» Problem to work on:
Check the following statements against the forum thread on game missions below. For each one, answer yes if it agrees with the thread or no if it does not, and quote the deciding words exactly. 1. The thumb of the person who calls themselves a decent button masher was still fine by the time Snake went through the laser hall. 2. The tactical missions in normal base-building RTSs are described as rare. 3. The starcraft 2 game is said to have had only one type of mission.

» Passage shown:
▬▬▬

This reminds me of the end of MGS4. I consider myself a decent button masher, but by the time Snake dragged his old ass through that laser hall my thumb was dead.

Traab
2015-08-17, 02:39 PM
Also, I don't know if this applies to anyone else, but I loved it when normal base-building RTSs had those rare tactical missions where you only went with the few units who were given to you at the start of the mission. Had them in Age of Empires(?), C&C, Starcraft, Warcraft, etc.

Generally, unless a minigame/puzzle/event isn't entirely impassable or incredibly repetitive, I like them. Games should be either short if their flow is unbroken, or try different things within itself if they are rather lengthy.

Oooh! I loved those missions! Remember the tower defense game when the blood elves and illidan escape from dalaran in wc3 tft? That one was awesome. Also the ones you mentioned, like navigating your way through an enemy laboratory with only the units they let you have. Very cool stuff and lots of strategy involved instead of "Make massive bioball of favorite units then attack till other side is dead" I also liked the heart of the swarm mission where you have to protect kerrigan (again) till she hatches by using those swarm lords or whatever the burrowing units are. Dang those guys were cool. Of course, the starcraft 2 game had a lot of different mission types. Escorts, timed, limited resources, so it kept things from getting boring imo.

Cespenar
2015-08-17, 03:07 PM
Oooh! I loved those missions! Remember the tower defense game when the blood elves and illidan escape from dalaran in wc3 tft? That one was awesome. Also the ones you mentioned, like navigating your way through an enemy laboratory with only the units they let you have. Very cool stuff and lots of strategy involved instead of "Make massive bioball of favorite units then attack till other side is dead" I also liked the heart of the swarm mission where you have to protect kerrigan (again) till she hatches by using those swarm lords or whatever the burrowing units are. Dang those guys were cool. Of course, the starcraft 2 game had a lot of different mission types. Escorts, timed, limited resources, so it kept things from getting boring imo.

▬▬▬

» Information:
Calculated properties

Sc3La3As2S (Cm, monoclinic) / AM05 (remark: doubtful: it includes the strain energy of another functional's geometry) / E_form: -1.05 eV atom⁻¹
CaLaPTe (R3m), (11-20) surface, 19.5 Å film / mBEEF / ionization potential (IP): 4.28 eV
CsCuS4 (P212121) / PBEsol / lattice parameter a: 5.166 angstrom / b lattice parameter: 8.740 angstrom / lattice parameter c: 13.53 angstrom [experiment: a = 5.25, b = 8.709, c = 13.45 Å (diffraction, on the paper's own axes)]
Sc5Bi4Se (I4/mmm), (100) surface, 8.3 Å film / MACE-MPA-0 (machine-learned potential) / E_surf: 0.76 J/m^2
Au2Nb (P6/mmm, hexagonal), substitutional Zn on the Au site, 1/18 substitution / PBEsol / DOS near EF (about ±0.4 eV): 0.440 states/eV per atom
Hf4ZrSe10 (C2/m) / PET-OMAD-S+D3(BJ) (machine-learned potential) / frequency of the lowest Γ-point optical mode (negative values denote imaginary frequencies): 57.29 cm⁻¹
FeNb3Ta2 (Cm, monoclinic) / PET-OMat-S (machine-learned potential) / bulk modulus: 188 GPa
SnNb3Hf3Si (R-3, rhombohedral) / MACE-MPA-0 (machine-learned potential) / E_form: -0.27 eV atom⁻¹
AlZn2Y4Mg (R-3m, rhombohedral), (10-10) surface, 5.9 Å thin film / r2SCAN / calculated energy band gap: 0.00 eV
La2Sc2Bi2P (I4/mmm), neutral P-on-Bi antisite, 35-atom cell, from the pure elements / PET-OMat-S (machine-learned potential) / defect formation enthalpy ΔHf: -0.04 eV
NbKO3 (Pm, monoclinic), substitutional Bi on the Nb site, 1/6 substitution / PBEsol / calculated maximum gap around the Fermi energy: 1.409 eV / calculated ε(lowest unoccupied) − ε(highest occupied): 1.409 eV
Sn2S3Te, two-dimensional (2D) nanosheet / r²SCAN+SOC (remark: doubtful) / ionization potential (IP): 5.86 eV
Sn2CuAuPd (P3m1, trigonal), (11-20) surface, 8.8 Å thin film / r²SCAN+SOC (remark: doubtful: it includes the strain energy of another functional's geometry) / E_surf: 0.73 J/m^2
In2CoZr3Hf3 (P-62m, hexagonal) / PET-OMat-S (machine-learned potential) / E_form: -0.23 eV atom⁻¹
K2BC3N3 (Fdd2), (010) surface, 13.3 Å film / HSE06 / calculated energy band gap: 3.19 eV
AuCuIn2Te4 (I-4), Pt substituting for Au, 1 in 5 / PBEsol / calculated ε(lowest unoccupied) − ε(highest occupied): 0.000 eV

▬▬▬

» Output for this task:
1. No: "my thumb was dead"
2. Yes: "those rare tactical missions"
3. No: "had a lot of different mission types"